Egypt produced one of the world's most ancient civilizations, original and introverted. Irrigation culture laid the foundation for a civilization which emphasized the afterlife. The wealth of Egypt has attracted numerous conquerors. The Egyptian civilization has most significantly influenced the development of her southern neighbour, Nubia (Kush). Egypt has submitted to numerous conquerors, but, for a long time, maintained her culture. The conquerors exerting the greatest impact were the Greeks; Greek was the language of administration during the Ptolemaic Dynasty, Roman rule and Byzaninian rule. When christianity was inroduced, the christian community of Egypt - the Copts - developed the Coptic alphabet, based on the Greek alphabet. The decision to close pagan institutions by Theodosius in the 390es ended ancient Egyptian civilization; the hieroglyphic script was no longer used.
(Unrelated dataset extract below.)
* tetragonal Ba3MgTe4 (P4/mmm): ML-r²SCAN+rVV10 C33 78 GPa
RbNi6In4 (Cmme) was studied in ML-r2SCAN+rVV10, where its bare plasma frequency ωpl equals 2.88 eV.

Further west, Phoenicians in 814 B.C. had established the colony of Carthago, which over time developed into a thalassocracy controlling the western Mediterranean. The Carthaginians held on to their Phoenician religion, language, identity, so much that the Romans clled the wars with Carthago "Punic Wars" or "Poenic Wars" - Phoenician Wars.
Carthago (province Africa) was conquered by Rome in 146 B.C., which later added Numidia and Mauritania to her Empire. Rome thus ruled the Maghreb, a region which was not Hellenized; here over the centuries, a process of Latinization, among the urban population, set in. In the 4th and 5th century A.D., Carthago and environs emerged as a center of christianity; here the Donatist heresy emerged. St. Augustine wrote "The City of God", in Latin.
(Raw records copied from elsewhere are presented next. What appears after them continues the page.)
Neural-network predictions for known or invented materials (not first-principles results):

With ML-r2SCAN+rVV10, we obtain for Bi3Pt3Ba8 (space group R3) a permittivity at 633 nm (ε2) of 8.9.
Calculations on Ga5Sr (space group P6/mmm) with ML-DFT-r2SCAN yield a permittivity at 633 nm (ε2) of 27.1.
Calculations on Ti4Hf3Sr3S10 (space group Cmcm) with ML-DFT-r2SCAN yield a permittivity at 633 nm (ε2) of 10.2.
Calculations on AlAuNb2 (space group I4/mmm) with ML-DFT-r2SCAN yield a permittivity at 633 nm (ε2) of 20.8.
With ML-DFT-r2SCAN, we obtain for PdCuOs2 (space group P4/mmm) a permittivity at 633 nm (ε2) of 31.9.
Calculations on TiZr6Hg (space group Amm2) with ML-DFT-r2SCAN yield a permittivity at 633 nm (ε2) of 25.8.
Calculations on Pu4Pt2SrBa (space group Amm2) with ML-DFT-r2SCAN yield a permittivity at 633 nm (ε2) of 17.2.
With ML-DFT-r2SCAN, we obtain for Cu2Pd5Fe (space group I4/mmm) a permittivity at 633 nm (ε2) of 24.4.
With ML-DFT-r2SCAN, we obtain for Ni4Pt2Ba3 (space group P31m) a permittivity at 633 nm (ε2) of 14.0.
With ML-DFT-r2SCAN, we obtain for SmAl2VSi2Pd11 (space group P4/mmm) a permittivity at 633 nm (ε2) of 24.7.
With ML-DFT-r2SCAN, we obtain for Cu5PdBaP2 (space group P4/mmm) a permittivity at 633 nm (ε2) of 14.5.
With ML-r2SCAN+rVV10, we obtain for SrBi2Pd3Pt (space group P212121) a permittivity at 633 nm (ε2) of 16.3.
Calculations on Yb3HfO (space group Pm-3m) with ML-DFT-r2SCAN yield a permittivity at 633 nm (ε2) of 15.9.
With ML-DFT-r2SCAN, we obtain for Al12OsY4 (space group Im-3m) a permittivity at 633 nm (ε2) of 20.6.
Calculations on YCaSb10 (space group Pmmm) with ML-DFT-r2SCAN yield a permittivity at 633 nm (ε2) of 28.8.
Calculations on InHgCu2Sc4 (space group R-3m) with ML-DFT-r2SCAN yield a permittivity at 633 nm (ε2) of 13.4.
Calculations on Al3Co3Si4 (space group Im-3m) with ML-DFT-r2SCAN yield a permittivity at 633 nm (ε2) of 16.4.
With ML-DFT-r2SCAN, we obtain for SnCuSb (space group P-6m2) a permittivity at 633 nm (ε2) of 35.9.
Calculations on Rh4AgCaP2 (space group Pmma) with ML-DFT-r2SCAN yield a permittivity at 633 nm (ε2) of 19.0.
Calculations on Ag3Ca2La (space group P4/mmm) with ML-DFT-r2SCAN yield a permittivity at 633 nm (ε2) of 8.9.
With ML-DFT-r2SCAN, we obtain for Mn3ZnTe (space group Pm-3m) a permittivity at 633 nm (ε2) of 18.1.
Calculations on Al2CoSc (space group Cmcm) with ML-DFT-r2SCAN yield a permittivity at 633 nm (ε2) of 19.2.
Calculations on SbTa2Se4 (space group P3m1) with ML-r2SCAN+rVV10 yield a permittivity at 633 nm (ε2) of 8.6.
With ML-DFT-r2SCAN, we obtain for Ag2ScSr2 (space group P4/mbm) a permittivity at 633 nm (ε2) of 11.7.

Both the Roman provinces of Africa and Egypt served as grain suppliers, to Rome and Constantinople respectively. This fact attracted Germanic armies - in 410, after having conquered Rome, Visigothic king Alaric marched his army down trhe Italian peninsula, objective Carthago, only to find out that in order to get there, he had to cross water, which he could not. In 439, the Vandals succeeded.
In 534 the Byzantinians conquered th Vandal Kingdom, holding on to North Africa's coast until the Arab conquest. Under Byzantinian rule, both Egypt and the province of Africa suffered from heavy taxation and from an oppressive religious policy. The monophysitic Coptic Church had formally broken with the Orthodox Church in 538. In the Maghreb, Byzantine rule extended over an area considerably smaller than that the Romans had ruled over a bit over a century earlier; nomadic peoples inland had taken over lands which used to be under the plow.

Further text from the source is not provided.